With the approval of the UNCITRAL Commission, additional work to the Legislative Guide on Insolvency Law was authorised, which resulted in Part III: The Treatment of Enterprise Groups in Insolvency and Part IV: Directors’ Obligations in the Period Approaching Insolvency that were completed in 2012 and 2013 respectively.
While the Model Law on Cross-Border Insolvency addressed a single company operating in multiple jurisdictions, UNCITRAL Working Group V (Insolvency Law), pursuant to mandates granted by the UNCITRAL Commission, are now addressing the issue of the development of a model law on enterprise groups, that is, addressing groups of companies operating in different jurisdictions to achieve an overall resolution through co-ordinated insolvency proceedings.
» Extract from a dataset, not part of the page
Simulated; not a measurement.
{"formula": "Pa9O2N14", "space_group": "P-3", "property": "electric field gradients and quadrupole couplings", "method": {"name": "r²SCAN", "program": "dft", "known_error": "In our tests on 74 crystals, 83 quadrupole couplings of various elements lay typically 10% from the measured ones, and within 25% four times in five, though small ones can be far off."}, "notes": ["The gradients are for atoms at rest. Vzz is the tensor's principal value of largest size. A coupling is the size of eQVzz/h, for the isotope's tabulated quadrupole moment Q (Stone, IAEA, INDC(NDS)-0833, 2021). A site's number counts its element's sites in the structure's order.", "Spin–orbit coupling is left out, which can move the gradients at and beside Pa. In our tests it moved some heavy elements' by next to nothing, and Bi's in Bi₂Se₃ by over half.", "The remaining notes are on the crystal's structure and ground state.", "Few compounds of Pa have been made, so a missing competing phase is likelier than usual."], "caution": "Some of these results are doubtful; see the notes after them.", "structure": {"cell": {"a": 6.649, "c": 9.365}, "sites": [["Pa", "1a", 0, 0, 0], ["Pa", "2d", "1/3", "2/3", 0.0122], ["Pa", "6g", 0.0208, 0.3293, 0.3403], ["O", "2d", "1/3", "2/3", 0.2578], ["N", "2c", 0, 0, 0.254], ["N", "6g", 0.0262, 0.6692, 0.9043], ["N", "6g", 0.0357, 0.3613, 0.5918]], "relaxed_in": "r²SCAN", "starting_structure": "a calculated one from the Alexandria database"}, "values": {"sites": {"Pa1": {"Vzz_1e21_V_per_m2": null}, "Pa2": {"Vzz_1e21_V_per_m2": null}, "Pa3": {"Vzz_1e21_V_per_m2": null}, "O": {"Vzz_1e21_V_per_m2": 0.61, "asymmetry": 0.0, "isotope": "17O", "quadrupole_coupling_size_MHz": 0.378, "highest_NQR_line_MHz": 0.114}, "N1": {"Vzz_1e21_V_per_m2": 0.93, "asymmetry": 0.0, "Vzz_axis": "along c (towards a neighbouring Pa)", "isotope": "14N", "quadrupole_coupling_size_MHz": 0.46, "highest_NQR_line_MHz": 0.345}, "N2": {"Vzz_1e21_V_per_m2": -0.94, "asymmetry": 0.43, "Vzz_axis": "at 27° to its shortest bond (to Pa)", "isotope": "14N", "quadrupole_coupling_size_MHz": 0.463, "highest_NQR_line_MHz": 0.397}, "N3": {"Vzz_1e21_V_per_m2": -1.15, "asymmetry": 0.96, "Vzz_axis": "towards a neighbouring Pa", "isotope": "14N", "quadrupole_coupling_size_MHz": 0.569, "highest_NQR_line_MHz": 0.563}}}, "ground_state": {"method": "r²SCAN", "program": "dft", "energy_above_hull_meV_per_atom": 19, "magnetic_order": "none"}, "notes_on_the_results": {"notes": ["In 10²¹ V/m², Vzz comes out as −15.0 (asymmetry 0.00) at Pa1, +27.2 (asymmetry 0.00) at Pa2 and +35.3 (asymmetry 0.22) at Pa3. That isn't given as a value, since the f shell may be partly filled, and this calculation can't be relied on for which of its orbitals are filled.", "By Löwdin's projections, N1's p orbital along the axis of Vzz holds 1.28 electrons, and the two across it 1.30 each on average; N2's p orbital along the axis of Vzz holds 1.31 electrons, and the two across it 1.31 each on average; N3's p orbital along the axis of Vzz holds 1.32 electrons, and the two across it 1.31 each on average. These counts move charge from anions to cations, so they compare only between sites with like neighbours, and to about 0.03 electron. In our tests an imbalance of under 0.2 electron followed the gradient poorly.", "At O, a coarser mesh of k-points may change the gradient by up to a quarter, or by 0.04 × 10²¹ V/m² where it is small.", "Where the asymmetry is near 1, Vzz's sign and axis say little.", "The remaining notes are on the crystal's structure and ground state.", "The ground state's Fermi level lies about 0.2 eV below a gap of about 1.7 eV, with 1 hole between them for every 25 atoms. A functional without exact exchange, or a high symmetry, can spread out a carrier that the real crystal traps. DFT can miss strong correlation in the 5f bands of protactinium, so the real states at the Fermi level may be quite different."]}, "run_times": {"this_property": ["r²SCAN single point with electric field gradients, 2 runs (25 atoms): 30 s (192 k-points) and 49 s (294 k-points) on 16 vCPUs.", "r²SCAN single point (25 atoms, 288 k-points): 73 s on 16 vCPUs (Intel Xeon).", "Together these used 41 vCPU-minutes."]}}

Further work mandated by the UNCITRAL Commission is to develop a model law on the recognition of cross-border related insolvency judgments, both projects are now ongoing.
The EU has recently undertaken a complete review and analysis of the European Insolvency Regulations and is in the process of promulgating revisions of insolvency laws and procedure within the EU.
To put this in perspective, the authors of the 4th Edition of International insolvency: Group insolvency and directors' duties have provided an excellent update with regard to the status of insolvency reform and revisions in their respective jurisdictions.
When the work, both which has been completed and is ongoing, of UNCITRAL and the European Commission, among others, is compared to the excellent detail and information provided by the chapter authors from the respective jurisdictions, then and only then is the scope and extent of global insolvency reform appreciated.
The 4th Edition of International insolvency: Group insolvency and directors' duties provides an up-to-date analytical view of the insolvency law in the respective jurisdictions to provide the reader with a comprehensive and thorough analysis of the insolvency law in those jurisdictions.
The respective chapter authors have provided an excellent explanation which is readily understandable to the reader and provides an excellent resource for the insolvency professional or parties who are intimately involved with the insolvency process on a cross-jurisdictional basis.